=== Passage shown ===

┄┄┄┄┄┄┄┄┄┄┄┄┄┄┄┄┄┄┄┄

Given the dataset which is formed by the independent random variables $X_1, X_2, ..., X_N$. Suppose that every $X_i$ has a cumulative distribution function $F$ where:
$$ F(x) = \begin{cases} 0 & \text{if $x<0$} \\ \left(\frac{x}{\theta}\right)^2 & \text{if $0\leq x \leq \theta$}\\ 1 & \text{if $x>\theta$ } \end{cases}$$
where $\theta>0$ is unknown. Consider the following estimator for $\theta$ $$T = a(X_1+X_2+ ... +X_n) + b$$ For which $a$ and $b$ is $T$ an unbiased estimator of $\theta$?
I know that for an unbiased estimator $T$ it must hold that $\mathbb{E}(T) = \theta$. I tried calculating $\mathbb{E}(T)$ by taking the derivative of $F(x)$ (define $F'(x) = f(x))$. And I thought that: $$\mathbb{E}(T) = \int_0^\theta x\ f(x)\ dx$$ But I can't seem to reach a conclusion on what $a$ and $b$ should be. How do I proceed? Or did I make a mistake?
Update
Is it correct to say the following: $$\int_0^\theta x\ f(x)\ dx = \int_0^\theta \frac{2x^2}{\theta^2}dx = \frac{2}{3}\theta$$ So $$\mathbb{E}(T) = \mathbb{E}(a(X_1+X_2+...+X_n)+b) = (a)(n)\mathbb{E}(X_1)+b$$ So therefore $b=0$ and $a=\frac{3}{2n}$?
The $X_i$ are iid and with linearity of expectation and symmetry you can find: $$\mathbb ET=an\mathbb EX_1+b$$
Find $\mathbb EX_1$ (so not $\mathbb ET$ directly as you write in your question) by the way you suggested:$$\mathbb{E}X_1 = \int_0^\theta x\ f(x)\ dx$$ where $f$ denotes the derivative of $F$ hence functions as PDF.
You will find an expression in $\theta$. Let's say $\mathbb EX_1=g(\theta)$.
Then to be found are values of $a,b$ such that $$\theta=ang(\theta)+b$$
So the answer is a work out of the set: $$\{\langle a,b\rangle\mid \theta=ang(\theta)+b\}$$

┄┄┄┄┄┄┄┄┄┄┄┄┄┄┄┄┄┄┄┄

=== Work order ===
Answer these from the thread on an unbiased estimator of $\theta$:
1. What value does $F(x)$ take when $x>\theta$?
2. Which values of $a$ and $b$ does the part under "Update" propose?
3. What does $f$ denote in the sentence that begins "Find $\mathbb EX_1$"?

┄┄┄┄┄┄┄┄┄┄┄┄┄┄┄┄┄┄┄┄

Computed values

zinc-blende GaSb (space group F-43m, No. 216) | PBE | shear modulus (VRH average) 28.35 GPa | E_VRH 70.24 GPa | second-order elastic constant C11 71.82 GPa | second-order elastic constant C12 31.36 GPa | second-order elastic constant C44 35.53 GPa | Poisson's ratio (Voigt–Reuss–Hill average) 0.239 [measured: shear modulus = 35.4 GPa (zincblende, isotropic polycrystal average), Young's modulus = 85 GPa (polycrystal, 298 K), C11 = 88.5 GPa (cubic, 298 K), C12 = 40.33 GPa (298 K, ultrasonic wave velocities), C44 = 43.3 GPa (cubic, 298 K), Poisson's ratio = 0.31 (zincblende)]
Sr2PbGeO6 (space group Fm-3m) | SevenNet-l3i5 (machine-learned potential) | shear modulus (VRH average) 66.97 GPa | E_VRH 171.1 GPa | second-order elastic constant C11 236.3 GPa | second-order elastic constant C12 74.44 GPa | second-order elastic constant C44 58.99 GPa | Poisson's ratio (Voigt–Reuss–Hill average) 0.278
CoFe (space group P-6m2, No. 187) | EAM (force field) | shear modulus (VRH average) 41.62 GPa | E_VRH 114.7 GPa | second-order elastic constant C11 206.9 GPa | second-order elastic constant C12 162.2 GPa | second-order elastic constant C13 89.12 GPa | second-order elastic constant C33 311.0 GPa
AlBiInP (space group R3m, No. 160) | PET-MAD-S 1.6 (machine-learned potential) | shear modulus (VRH average) 22.58 GPa | E_VRH 59.09 GPa | second-order elastic constant C11 77.22 GPa | second-order elastic constant C12 34.85 GPa | second-order elastic constant C13 34.21 GPa | second-order elastic constant C33 106.6 GPa
CaMg2Bi2 (space group P-3m1) | WC | shear modulus (VRH average) 24.49 GPa | E_VRH 60.64 GPa | second-order elastic constant C11 73.55 GPa | second-order elastic constant C12 26.71 GPa | second-order elastic constant C13 21.81 GPa
As2Hg3 (space group Pn-3m, No. 224) | PET-MAD-S 1.6 (machine-learned potential) | shear modulus (VRH average) 6.92 GPa | E_VRH 19.85 GPa | second-order elastic constant C11 56.52 GPa | second-order elastic constant C12 46.19 GPa | second-order elastic constant C44 8.42 GPa
RuSe2 (space group Pnnm, No. 58), same cell size and shape as FeSe2 | PBE | shear modulus (VRH average) 93.53 GPa | E_VRH 245.3 GPa | Poisson's ratio (Voigt–Reuss–Hill average) 0.311 | longitudinal wave velocity of the polycrystalline aggregate 6.348 km s⁻¹ | transverse wave speed cT in a polycrystalline solid 3.323 km s⁻¹
marcasite-type FeP2 (space group Pnnm, No. 58) | PET-MAD-S 1.6+D3(BJ) (machine-learned potential) | shear modulus (VRH average) 140.9 GPa | E_VRH 333.4 GPa | Poisson's ratio (Voigt–Reuss–Hill average) 0.183 | longitudinal wave velocity of the polycrystalline aggregate 8.284 km s⁻¹ | transverse wave speed cT in a polycrystalline solid 5.162 km s⁻¹ | Debye characteristic temperature from elastic data 733.1 K
AsIn4PSb2 (space group I-4, No. 82) | MACE-MPA-0 (machine-learned potential) | shear modulus (VRH average) 18.44 GPa | E_VRH 48.80 GPa | second-order elastic constant C11 60.42 GPa | second-order elastic constant C12 39.16 GPa | second-order elastic constant C13 38.79 GPa | second-order elastic constant C33 59.32 GPa
rock-salt ScN (space group Fm-3m) | vdW-DF2 | shear modulus (VRH average) 140.8 GPa | E_VRH 333.6 GPa | second-order elastic constant C11 335.4 GPa | second-order elastic constant C12 97.00 GPa | second-order elastic constant C44 157.3 GPa
HgZn2SeTe2 (space group I-4m2) | Stillinger-Weber (force field) | shear modulus (VRH average) 20.65 GPa | E_VRH 55.19 GPa | second-order elastic constant C11 76.33 GPa | second-order elastic constant C12 39.39 GPa | second-order elastic constant C13 48.35 GPa | second-order elastic constant C33 82.57 GPa
As3Ga2In4N3 (space group Cm, No. 8) | PET-OMAD-S (machine-learned potential) | shear modulus (VRH average) 30.08 GPa | E_VRH 80.64 GPa | Poisson's ratio (Voigt–Reuss–Hill average) 0.340 | longitudinal wave velocity of the polycrystalline aggregate 4.494 km s⁻¹ | transverse wave speed cT in a polycrystalline solid 2.211 km s⁻¹ | Debye characteristic temperature from elastic data 274.8 K
GePb5Sn2 (space group Pmm2, No. 25) | PET-OMAD-S (machine-learned potential) | shear modulus (VRH average) 11.45 GPa | E_VRH 30.87 GPa
GaIn2Sb3 (space group P3m1, No. 156) | PBE | shear modulus (VRH average) 20.32 GPa | E_VRH 51.83 GPa | second-order elastic constant C11 68.21 GPa | second-order elastic constant C12 25.30 GPa | second-order elastic constant C13 21.41 GPa | second-order elastic constant C33 73.64 GPa
H3KMn (space group Pm-3m, No. 221) | SevenNet-0 (machine-learned potential) | shear modulus (VRH average) 22.68 GPa | E_VRH 56.82 GPa | ω_max(Γ) of the simulation cell 774.2 cm^-1 | Poisson's ratio (Voigt–Reuss–Hill average) 0.253 | longitudinal wave velocity of the polycrystalline aggregate 4.915 km s⁻¹ | transverse wave speed cT in a polycrystalline solid 2.828 km s⁻¹
Fe (space group Fm-3m, No. 225) | PET-OMat-S (machine-learned potential) | shear modulus (VRH average) 99.93 GPa | E_VRH 229.5 GPa | second-order elastic constant C11 168.7 GPa | second-order elastic constant C12 78.71 GPa | second-order elastic constant C44 169.1 GPa | Poisson's ratio (Voigt–Reuss–Hill average) 0.148 [measured: Fe (Im-3m): Poisson's ratio = 0.29 (Armco iron); Fe (bcc, Im-3m): Young's modulus = 197 GPa; Fe (α, Im-3m): shear modulus = 82 GPa (293 K)]
LiRu2W (space group Fm-3m, No. 225) | MACE-MPA-0 (machine-learned potential) | shear modulus (VRH average) 95.42 GPa | E_VRH 252.6 GPa | second-order elastic constant C11 363.3 GPa | second-order elastic constant C12 176.5 GPa | second-order elastic constant C44 96.81 GPa | Poisson's ratio (Voigt–Reuss–Hill average) 0.324
Pt4CuAl3 (space group P3m1) | MACE-MPA-0 (machine-learned potential) | shear modulus (VRH average) 48.84 GPa | E_VRH 133.5 GPa | second-order elastic constant C11 198.7 GPa | second-order elastic constant C12 131.8 GPa | second-order elastic constant C13 140.6 GPa | second-order elastic constant C33 317.0 GPa
AuNiPdSn (space group P3m1, No. 156) | PET-OMat-S (machine-learned potential) | shear modulus (VRH average) 16.48 GPa | E_VRH 46.81 GPa | second-order elastic constant C11 108.1 GPa | second-order elastic constant C12 93.75 GPa | second-order elastic constant C13 76.50 GPa | second-order elastic constant C33 187.1 GPa
AgIrMo4Pt2 (space group Pmm2, No. 25) | MACE-MPA-0 (machine-learned potential) | shear modulus (VRH average) 106.5 GPa | E_VRH 282.3 GPa | Poisson's ratio (Voigt–Reuss–Hill average) 0.326 | longitudinal wave velocity of the polycrystalline aggregate 5.337 km s⁻¹ | transverse wave speed cT in a polycrystalline solid 2.713 km s⁻¹ | Debye characteristic temperature from elastic data 363.8 K
B2PN (space group P-4m2) | PET-OMAD-S (machine-learned potential) | shear modulus (VRH average) 188.5 GPa | E_VRH 441.6 GPa | second-order elastic constant C11 440.9 GPa | second-order elastic constant C12 60.19 GPa | second-order elastic constant C13 133.9 GPa | second-order elastic constant C33 491.8 GPa
AlB2GaN4 (space group P-42m, No. 111) | PBEsol | shear modulus (VRH average) 180.0 GPa | E_VRH 440.8 GPa | second-order elastic constant C11 407.2 GPa | second-order elastic constant C12 189.8 GPa | second-order elastic constant C13 174.7 GPa
CaPbHf2O6 (space group P4/mmm) | SevenNet-l3i5 (machine-learned potential) | shear modulus (VRH average) 83.21 GPa | E_VRH 214.0 GPa | second-order elastic constant C11 334.4 GPa | second-order elastic constant C12 81.88 GPa | second-order elastic constant C13 83.18 GPa | second-order elastic constant C33 335.0 GPa
Al5BiP4 (space group I-4, No. 82) | GFN1-xTB (tight binding) | shear modulus (VRH average) 28.46 GPa | E_VRH 73.46 GPa | second-order elastic constant C11 90.55 GPa | second-order elastic constant C12 39.49 GPa | second-order elastic constant C13 45.68 GPa | second-order elastic constant C33 84.07 GPa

┄┄┄┄┄┄┄┄┄┄┄┄┄┄┄┄┄┄┄┄

=== Written reply ===
1. $1$
2. $a=\frac{3}{2n}$ and $b=0$
3. The derivative of $F$